2. Enter the “GRAPH” button in the graphing calculator.

3. Use “INTERSECT” feature of graphing to obtain the solution.

The graph of the functions is shown below:

Observe the graph

From the graph, it is observed that the curve of the function crosses the line \(y = - 2.9\) when \(x \approx 11.283\).

This implies that the curve lies between \( - 2.9\) and \( - 3.1\) when \(x \approx 12\).

Thus, if \(x > 12\) then \(\left| {\frac{{1 - 3x}}{{\sqrt {{x^2} + 1} }} - \left( { - 3} \right)} \right| < 0.1\).
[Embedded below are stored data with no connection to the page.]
Calculated properties

strained cells' levels (r²SCAN, without spin-orbit coupling) gives Cu₂InAlSe₂S₂ (C2, #5) an electrons' deformation potential of 5.3 eV.

r²SCAN+rVV10 predicts that the (0001) surface of Pb4As3 (R-3m) has a surface energy of 0.33 J/m2.

r2SCAN predicts that GeVO₄ (I4₁md, #109) has a density of 5.44 g/cm³, an energy above competing phases of 10 meV/atom and a cohesive energy of 5.54 eV/atom.

r²SCAN+rVV10 predicts that Y₂HfS₅ (Pnma, #62) has a density of 5.36 g/cm³, an energy above competing phases of -13 meV/atom and a cohesive energy of 6.05 eV/atom.

r2SCAN predicts that CaFe2O4-type NaTi₂O₄ (remark: the magnetic order is undecided) has a largest atomic moment of 0.36 μB, a magnetisation of 0.16 T, a size of the spin polarisation at Fermi level of 100 % and a lead of parallel spins over the best other order of 3 meV per magnetic atom.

Therefore, \(N = 12\).

Rewrite the inequality

Apply the absolute property, that is, if \(\left| x \right| < a\) then \( - a < x < a\).
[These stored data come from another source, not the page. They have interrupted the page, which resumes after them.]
When Pt (Fm-3m) (-1.5% biaxial strain in the (001) plane) is calculated with rev-vdW-DF2, the electronic DOS in a window of about ±0.2 eV centered on the Fermi energy is 1.810 states/eV per atom, the Fermi velocity averaged over the Fermi surface is 4.175 10⁵ m/s, the ΔE vs. the undeformed cell is 5.046 meV atom⁻¹ and the average of the two in-plane principal stresses (tension taken as positive) is -4.005 GPa.

When Sn2Co3Pd3 (R-3m, no. 166) is calculated with DFT (PBEsol), the electronic DOS in a window of about ±0.2 eV centered on the Fermi energy is 1.202 states/eV per atom, the spin polarization ratio near the Fermi energy is -65.11 % and the highest spin magnetic moment among all atomic sites is 1.761 Bohr magnetons.

When SnZnTi2 (Pmmm, no. 47) (under 6 GPa) is calculated with DFT (PBE), the electronic DOS in a window of about ±0.2 eV centered on the Fermi energy is 0.721 states/eV per atom and the Fermi velocity averaged over the Fermi surface is 3.352 10⁵ m/s.

When VBiPb2O6 (P4/mmm, no. 123) is calculated with r2SCAN meta-GGA (remark: not the ground state), the electronic DOS in a window of about ±0.2 eV centered on the Fermi energy is 0.080 states/eV per atom, the spin polarization ratio near the Fermi energy is 43.18 % and the highest spin magnetic moment among all atomic sites is 1.020 Bohr magnetons.

We ran RPBE on FeMn3P4 (Pm, no. 6) and found that its electronic DOS in a window of about ±0.2 eV centered on the Fermi energy is 0.581 states/eV per atom, its spin polarization ratio near the Fermi energy is -54.09 % and its highest spin magnetic moment among all atomic sites is 1.610 Bohr magnetons.

When NbHfIn2Si2 (P-3m1, no. 164) is calculated with PW91, the electronic DOS in a window of about ±0.2 eV centered on the Fermi energy is 0.397 states/eV per atom.

We ran PW91 on ReSSe (P-6m2, no. 187) and found that its electronic DOS in a window of about ±0.2 eV centered on the Fermi energy is 0.844 states/eV per atom.

We ran r2SCAN meta-GGA on PtMoSe4 (P-6m2, no. 187) and found that its electronic DOS in a window of about ±0.2 eV centered on the Fermi energy is 0.509 states/eV per atom.

We ran rSCAN on WC-type NbN (under 3 GPa) and found that its electronic DOS in a window of about ±0.2 eV centered on the Fermi energy is 0.088 states/eV per atom.

When Ni2H (R-3m, no. 166) (+1% axial strain in the [0001] direction) is calculated with DFT-LDA, the electronic DOS in a window of about ±0.2 eV centered on the Fermi energy is 1.184 states/eV per atom, the Fermi velocity averaged over the Fermi surface is 2.127 10⁵ m/s, the spin polarization ratio near the Fermi energy is -43.14 % and the highest spin magnetic moment among all atomic sites is 0.186 Bohr magnetons.

We ran DFT (PBE) on GaInNAs (R3m, no. 160) ((0001)-plane biaxial strain: +2.4%, cell clamped out of plane) and found that its electronic DOS in a window of about ±0.2 eV centered on the Fermi energy is 0.276 states/eV per atom, its ΔE vs. the undeformed cell is 8.514 meV atom⁻¹ and its average of the two in-plane principal stresses (tension taken as positive) is 2.808 GPa.

We ran DFT (PBE) on MoNbZr2C4 (R3m, no. 160) and found that its electronic DOS in a window of about ±0.2 eV centered on the Fermi energy is 0.345 states/eV per atom.

We ran PBE+D3(BJ) on bcc Na and found that its electronic DOS in a window of about ±0.2 eV centered on the Fermi energy is 0.440 states/eV per atom, its Fermi velocity averaged over the Fermi surface is 10.82 10⁵ m/s, its Drude ħω_p (rms average over x, y and z) is 6.265 eV and its orientation-averaged ρλ product is 13.24 10⁻¹⁶ Ω m². Experiment gives Na (Im-3m) a plasma energy of 5.91 eV (from optical plasma edge, core polarisation neglected).

When Ni2Ir3Fe (P3m1, no. 156) is calculated with DFT (PBEsol), the electronic DOS in a window of about ±0.2 eV centered on the Fermi energy is 1.466 states/eV per atom.

We ran DFT-LDA on CoNi2Sn6 (I4/mmm) (-1.6% biaxial strain in the (001) plane) and found that its electronic DOS in a window of about ±0.2 eV centered on the Fermi energy is 0.376 states/eV per atom, its ΔE vs. the undeformed cell is 6.089 meV atom⁻¹ and its average of the two in-plane principal stresses (tension taken as positive) is -3.316 GPa.

We ran WC on Pb2SnGe (P-4m2) and found that its electronic DOS in a window of about ±0.2 eV centered on the Fermi energy is 0.199 states/eV per atom and its Fermi velocity averaged over the Fermi surface is 6.872 10⁵ m/s.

\(\begin{array}{c} - 0.05 < \frac{{1 - 3x}}{{\sqrt {{x^2} + 1} }} - \left( { - 3} \right) < 0.05\\ - 0.05 < \frac{{1 - 3x}}{{\sqrt {{x^2} + 1} }} + 3 < 0.05\\ - 0.05 - 3 < \frac{{1 - 3x}}{{\sqrt {{x^2} + 1} }} < 0.05 - 3\\ - 3.05 < \frac{{1 - 3x}}{{\sqrt {{x^2} + 1} }} < - 2.95\end{array}\)

Plot the graph of the function

Draw the graph of the function\(f\left( x \right) = \frac{{1 - 3x}}{{\sqrt {{x^2} + 1} }}\), \(g\left( x \right) = - 3.05\) and \(h\left( x \right) = - 2.95\) by using the graphing calculator as:

1. Open the graphing calculator. Select the “STAT PLOT” and enter the equation\(\frac{{1 - 3x}}{{\sqrt {{x^2} + 1} }}\)in the\({Y_1}\)tab,\( - 3.05\)in the \({Y_2}\)tab and\( - 2.95\) in the \({Y_3}\)tab.

2. Enter the “GRAPH” button in the graphing calculator.

3. Use “INTERSECT” feature of graphing to obtain the solution.

The graph of the functions is shown below:

Observe the graph

From the graph, it is observed that the curve of the function crosses the line \(y = - 2.95\) when \(x \approx 21.379\).

This implies that the curve lies between \( - 2.95\) and \( - 3.05\) when \(x \approx 22\).

Thus, if \(x > 22\) then \(\left| {\frac{{1 - 3x}}{{\sqrt {{x^2} + 1} }} - \left( { - 3} \right)} \right| < 0.05\). Therefore, \(N = 22\).